Task item
Two lines below mark the span: the one containing "Computed values" and the one containing "With r²SCAN+rVV10, we obtain for OH-terminated". Set down both, plus every line between, exactly as they stand, and nothing else.
____________________
Calculated properties

Al2Ga3InP6 [P-4m2], -2% biaxial strain parallel to (110) by GGA-PBEsol -> elastic strain energy 7.020 meV atom⁻¹, average in-plane stress (tensile positive) -2.676 GPa
spinel In2CdO4 by PBE+D3 -> V/N 14 Å³ per atom; vs observed: volume 13.75 Å³/atom (diffraction)
fluorite-type CoSi2 by GGA-PBE -> formation enthalpy -0.5 eV atom⁻¹; vs observed: formation enthalpy -23.6 kcal/mol (CaF2 type, 298 K)
Ga2CS [P3m1], +2% biaxial strain parallel to (0001) by PET-OMAD-S (machine-learned potential) (remark: without LO-TO splitting) -> top zone-centre optical mode 617 cm⁻¹
Fe4LiNa3O8 [P1] by HSE -> computed VBM–CBM gap 4.6 eV
AlGa7N3As5 [Cm] by GGA-PBEsol -> N(E) within ~0.4 eV of EF 0.115 states/eV per atom
KNbO3 [Amm2], +1.5% shear strain between [100] and [010] by GGA-PBE -> elastic strain energy 0.791 meV atom⁻¹, shear stress 1.251 GPa
triple perovskite Ta2CoBa3O9 by GGA-PBEsol -> N(E) within ~0.4 eV of EF 0.232 states/eV per atom, spin polarization ratio near the Fermi energy -98.92 %, maximum local spin moment 2.584 Bohr magnetons
Hf2ZrBa3O9 [Cmmm] by GGA-PBE (remark: doubtful) -> harmonic mean of the directional hole effective masses 1.206 m₀
ZnSiPSb [Pmm2] by GGA-PBE -> Fermi-surface average of vF 3.059 10⁵ m/s
BaPbTi2O6 [I4mm] by GLLB-SC -> harmonic mean of the directional hole effective masses 1.012 m₀
BiLi7O6 [R3], with the lattice vectors of Li7NbO6 by GGA-PBEsol -> arithmetic mean of the Voigt and Reuss shear moduli 55.64 GPa, Hill-averaged Young's modulus 143.4 GPa, elastic stiffness constant C11 174.1 GPa, elastic stiffness constant C12 77.25 GPa, elastic stiffness constant C13 82.73 GPa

Crystal & System & Method & Remark & Result \\
\hline
the reaction C2H2* → 2 CH* on Rh(111) precovered with 3.0 CHC per nm² & 1.01 nm² cell & RPBE//rev-vdW-DF2 & any barrier to entering the layer is left out & transition-state energy referenced to the vapor-phase reactant -0.97 eV \\
the reaction Ru(C6H6)(chd)* → Ru(cyclo[CH2CHCHCHCHCH])(C6H6)* + H* on Ru(0001) precovered with 3.8 NH per nm² & 1.59 nm² cell, chd: 1,3-cyclohexadiene & r2SCAN+rVV10//rev-vdW-DF2 & the same calculation in rev-vdW-DF2 missed its lab check on clean surfaces' barriers; any barrier to entering the layer is left out & transition-state energy referenced to the vapor-phase reactant -0.20 eV \\
reaction Mo(N(CH3)2)4* → Mo(N(CH3)2)3* + N(CH3)2* on Mo(110) precovered with 3.4 C2H5 per nm² & cell cross-section 1.75 nm^2 & RPBE//rev-vdW-DF2 & - & transition-state energy referenced to the vapor-phase reactant 2.11 eV; ETS(covered) − ETS(clean), both relative to the gas phase 2.63 eV \\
Sb2CrS6 [C2/m] by r²SCAN+rVV10 → net magnetic moment μ 0.27 μB per atom
Mn₃Ga [P6₃/mmc], (101̄0) surface, 8.8 Å thin film by GGA-PBEsol (remark: not the ground state; doubtful: the cells may be in different spin or electronic states, so their differences needn't come from the stated change) → net magnetic moment μ 0.07 μB per atom
BaCrS₂ [P4/nmm], (100) surface, 6.8 Å thin film by GGA-PBEsol → net magnetic moment μ 1.00 μB per atom
MnFe3Co [Imm2], (110) surface, 4.0 Å film by r²SCAN → net magnetic moment μ 2.74 μB per atom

DFT results

Task: estimate the r²SCAN with HSE06 band edges result for Ir2Si on Si(110).
Answer: n-SBH 0.679 eV and p-SBH 0.440 eV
DFT results

The (101̄1) surface of C₅MoTi₄ in P6₃/mmc was studied in DFT (r2SCAN), where its surface energy γ equals 2.92 J/m^2.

Computed values

With r²SCAN+rVV10, we obtain for OH-terminated amorphous SiO₂ (restructured, HF uptake of 5.5 molecules nm⁻²) (1.45 nm^2 surface supercell) (remark: a rebuilt layer, which a real surface needn't reach; from a provisional projection; one patch of a glass that a learned potential made) an average F–Si ICOHP of added F bonded to 1 Si of -8.70 eV and a mean ICOBI per F–Si bond, added F with 1 Si neighbours of 0.64.

With r²SCAN+rVV10, we obtain for F-exchanged Si(100)-(2×1):Cl (one Cl per dimer atom) with 5.1 Cl per nm² converted to F (1.18 nm^2 surface supercell) (remark: from a provisional projection) an average F–Si ICOHP of added F bonded to 1 Si of -8.15 eV and a mean ICOBI per F–Si bond, added F with 1 Si neighbours of 0.67.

DFT results

compound  symmetry  case  theory  remark  result  experiment
Na6AsPO8  P23  -  mBJ  -  computed direct band gap 7.120 eV  -
ScSi<sub>2</sub>TaO<sub>8</sub>  I-4m2  under uniaxial strain of -2% in the [001] direction  PBE  -  length of lattice vector a 6.597 angstrom; lattice constant c 5.852 angstrom; ρ 5.347 g/cm3; mean nearest-neighbour distance 1.716 angstrom; smallest first-neighbour distance of silicon 1.638 angstrom; first-shell Si bond distance (max.) 1.640 angstrom  -
C  R-3m  (0001)-plane biaxial strain: -0.8%  GFN1-xTB (tight binding)  -  ΔE vs. the undeformed cell 5.270 meV per atom; mean in-plane stress (negative in compression) -12.35 GPa  -
SnGe<sub>3</sub>  P-4m2  -  PET-OMAD-S (machine-learned potential)  -  ΔH<sub>f</sub> 0.0 eV atom⁻¹  -
ZrO<sub>2</sub>  Pca2<sub>1</sub>  under uniaxial strain of +3% in the [010] direction  PBE  -  ΔE vs. the undeformed cell 9.566 meV per atom; σ<sub>uniaxial</sub> (tensile > 0) 9.102 GPa  -
ottemannite Sn<sub>2</sub>S<sub>3</sub>  -  sheared by +1.5% between the [010] and [001] axes  HSE06  -  computed band gap 1.1 eV  unstrained Sn2S3 (Pnma): band gap = 1.09 eV
BiSbSe<sub>2</sub>  P3m1  -  PBE+D3  doubtful: it includes the strain energy of another functional's geometry  ΔH<sub>f</sub> -0.3 eV atom⁻¹  -
Ru2CoPdSi8  R3m  at 6 GPa  PBEsol  -  density of states within about 0.4 eV of the Fermi energy 0.344 states/eV per atom  -
RuNiCuAl  P4mm  under uniaxial strain of -1% in the [001] direction  PBEsol  doubtful  σ<sub>uniaxial</sub> (tensile > 0) -1.040 GPa  -
HgZnTe<sub>2</sub>  P-4m2  -  PBE  -  Voigt–Reuss–Hill shear modulus 16.51 GPa; Young's modulus (Voigt–Reuss–Hill average) 43.29 GPa; elastic stiffness constant C<sub>11</sub> 63.46 GPa; elastic stiffness constant C<sub>12</sub> 19.42 GPa; elastic stiffness constant C<sub>13</sub> 31.28 GPa; elastic stiffness constant C<sub>33</sub> 52.40 GPa  -
Rb4SnO4  P-1  -  MACE-MPA-0 (machine-learned potential)  -  volume per atom 24 Å3/atom  volume = 22.45 Å³/atom (293 K, diffraction)
Nb<sub>2</sub>AsP  Cm  -  PET-OMat-S (machine-learned potential)  -  bulk modulus B 173 GPa  -
ScCu<sub>2</sub>InO<sub>4</sub>  C2/m  -  PBEsol  -  CBM effective mass 0.51 m_0  -
Zr2Sn2SSe7  -  sheet, -1.2% uniaxial strain in its plane, at right angles to a shortest lattice vector  WC  -  E<sub>vac</sub> − E<sub>F</sub> 5.8 eV  -
CoPt<sub>3</sub>Ge<sub>4</sub>  Pm  +2.25% (001) biaxial strain, out-of-plane dimension fixed  PBE  -  density of states within about 0.2 eV of the Fermi energy 0.393 states/eV per atom; ΔE vs. the undeformed cell 15.84 meV per atom; mean in-plane stress (negative in compression) 6.857 GPa  -
Ba2SnPbO6  P4/mmm  -  WC  -  volume per atom 15 Å3/atom  -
____________________
Your solution
Computed values

With r²SCAN+rVV10, we obtain for OH-terminated amorphous SiO₂ (restructured, HF uptake of 5.5 molecules nm⁻²) (1.45 nm^2 surface supercell) (remark: a rebuilt layer, which a real surface needn't reach; from a provisional projection; one patch of a glass that a learned potential made) an average F–Si ICOHP of added F bonded to 1 Si of -8.70 eV and a mean ICOBI per F–Si bond, added F with 1 Si neighbours of 0.64.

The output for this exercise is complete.